Problem to work on:
Extract the line that contains "27. Sc3As2S, slab" and every line after it to the end of the records below, exactly as written and nothing else.
BEGIN
Computed values

1. TaNb2Mo5 [I4/mmm], (100) surface, 9.0 Å film: r2SCAN mean nearest-neighbor separation 2.688 angstrom, slab thickness d between the centres of the outermost atoms 6.715 angstrom, smallest interatomic separation 2.613 angstrom
2. ZnSnSbBi [R3m], (11-20) surface, 4.5 Å film: HSE06 (remark: doubtful: this k-mesh is coarse for a metal) electron affinity χ 4.01 eV
3. Hf2Nb2CN2 [Imm2], V(Nb)^{0} center (5-fold site), 35-atom cell: HISS near-Fermi-level density of states (DOS, window half-width ≈ 0.4 eV) 0.327 states/eV per atom
4. La2Pt2SiGe3 [Amm2]: BEEF-vdW (remark: doubtful: it includes the strain energy of another functional's geometry) formation energy from the elements -0.87 eV atom⁻¹
5. Fe2Pd6Ag, (001) film, about 8 Å thick (on the ordered crystal's own axes), with Mn for the outermost Fe: HSE12s vacuum work function 3.86 eV
6. La2Sc2Ge2N [I4/mmm], neutral Ge-on-Sc antisite, 35-atom cell: r2SCAN average nearest-neighbor outward relaxation at the defect site 0.123 angstrom, largest host-atom relaxation distance 0.123 angstrom
7. zircon-type LuVO4 [I41/amd], (100) surface, 10.5 Å film: r2SCAN theoretical bandgap 3.08 eV [experimental value: bulk LuVO4 (I41/amd): band gap 3.79 eV (normal-incidence reflectance maximum)]
8. LiLa2RuO6 [P21/c], Li(La)^{0} center, 40-atom cell: r2SCAN+D3(BJ) (remark: not the ground state) net magnetic moment of the simulation cell (spin only) 10 μ_B, largest single-site spin moment (m_max) 1.621 μ_B
9. Ir4Bi4Te3S [R3]: r2SCAN formation energy from the elements -0.27 eV atom⁻¹
10. Sr2CuNi3P4 [P-4m2]: r2SCAN near-Fermi-level density of states (DOS, window half-width ≈ 0.4 eV) 0.463 states/eV per atom
11. Bi3O4Br [P4/mmm], V(Br)^{0} center, 32-atom cell: HSE06 theoretical largest spacing between adjacent energy levels near the Fermi level 1.648 eV, theoretical HOMO-LUMO gap 0.000 eV
12. K2AgAuZrTe4 [C222]: BLYP (remark: doubtful) mh* (harmonic average over directions) 0.824 mₑ
13. KAsF6 [C2/m], (001) surface, 16.8 Å film: r2SCAN+rVV10 electron affinity χ 3.55 eV
14. Ta2Mn3Si [P63/mmc], (10-10) surface, 8.3 Å film: HISS (remark: doubtful: it includes the strain energy of another functional's geometry) surface energy σ 2.31 J/m2
15. K3AgF4 [P63/mmc]: PET-MAD-S 1.6 (machine-learned potential) isotropic shear modulus μ (Hill approximation) 17.61 GPa, Hill-averaged Young's modulus 46.17 GPa, c11 58.59 GPa, c12 32.34 GPa, c13 27.08 GPa, c33 77.81 GPa
16. Cu4Ge2S2TeSe3 [P1]: rMS-RPBEl (remark: doubtful: it includes the strain energy of another functional's geometry) enthalpy of mixing ΔH_mix from the Imm2 end members Cu2GeSSe2 and Cu2GeSTe2 7.998 meV per atom
17. Mg4Ag3Sn [R-3m]: LDA near-Fermi-level density of states (DOS, window half-width ≈ 0.4 eV) 0.272 states/eV per atom
18. ScHf3Pt2, slab model of the (110) surface, about 8 Å thick (on the ordered crystal's own axes): HSE06 theoretical bandgap 0.00 eV
19. ZnSe [R3m], (11-20) surface, 6.0 Å film: PET-OMat-S+D3(BJ) (machine-learned potential) surface energy σ 0.53 J/m2 [experimental value: ZnSe (F-43m): surface energy 0.6 J/m² ((110) face, fracture energy, fracture experiments)]
20. Mg2HgZnSe2S2 [C2]: WC formation energy from the elements -0.90 eV atom⁻¹
21. NbNiCuAl [F-43m], V(Nb)^{0} center, 32-atom cell: r2SCAN+rVV10 near-Fermi-level density of states (DOS, window half-width ≈ 0.4 eV) 0.350 states/eV per atom
22. MgTl2SiTe4 [I-42m], (100) surface, 8.3 Å film: PET-OMAD-S (machine-learned potential) surface energy σ 0.17 J/m2
23. In3GaP2Sb2 [P1], Zn substituting for Ga, 1 in 4: PET-OMat-S (machine-learned potential) ΔE_sub 0.21 eV
24. RuRh2NiAl4 [Amm2], Ni(Rh)^{0} center (site 1 of 2), 32-atom cell, from the pure elements: PBEsol E_form 1.16 eV
25. MoZr3O8 [C222]: r2SCAN near-Fermi-level density of states (DOS, window half-width ≈ 0.4 eV) 0.248 states/eV per atom, spin polarization near the Fermi level 99.77 %, largest single-site spin moment (m_max) 1.669 μ_B
26. WMo [Fd-3m], (111) surface, 10.9 Å film: TM near-Fermi-level density of states (DOS, window half-width ≈ 0.2 eV) 0.456 states/eV per atom
27. Sc3As2S, slab model of the (10-10) surface, about 10 Å thick ({211} on the underlying cubic axes): r2SCAN vacuum work function 3.86 eV
28. MgBi2O6 [P42/mnm]: MS-PBEl theoretical HOMO-LUMO gap 0.022 eV
29. NiAs-type ScTe [P63/mmc], (11-20) surface, 10.1 Å film: r2SCAN+SOC vacuum work function 3.34 eV
30. MgSc2Au4Al [R-3m], Sn substituting for Mg, 1 in 4: HSE06 near-Fermi-level density of states (DOS, window half-width ≈ 0.4 eV) 0.362 states/eV per atom
31. BaSe2S [P-421m], (100) surface, 10.6 Å film: PBEsol electron affinity χ 3.94 eV
32. KScTi2O6 [C2/c]: r2SCAN+D3(BJ)-ATM volume 15.6 Å³ per atom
END
Solution to this exercise:
27. Sc3As2S, slab model of the (10-10) surface, about 10 Å thick ({211} on the underlying cubic axes): r2SCAN vacuum work function 3.86 eV
28. MgBi2O6 [P42/mnm]: MS-PBEl theoretical HOMO-LUMO gap 0.022 eV
29. NiAs-type ScTe [P63/mmc], (11-20) surface, 10.1 Å film: r2SCAN+SOC vacuum work function 3.34 eV
30. MgSc2Au4Al [R-3m], Sn substituting for Mg, 1 in 4: HSE06 near-Fermi-level density of states (DOS, window half-width ≈ 0.4 eV) 0.362 states/eV per atom
31. BaSe2S [P-421m], (100) surface, 10.6 Å film: PBEsol electron affinity χ 3.94 eV
32. KScTi2O6 [C2/c]: r2SCAN+D3(BJ)-ATM volume 15.6 Å³ per atom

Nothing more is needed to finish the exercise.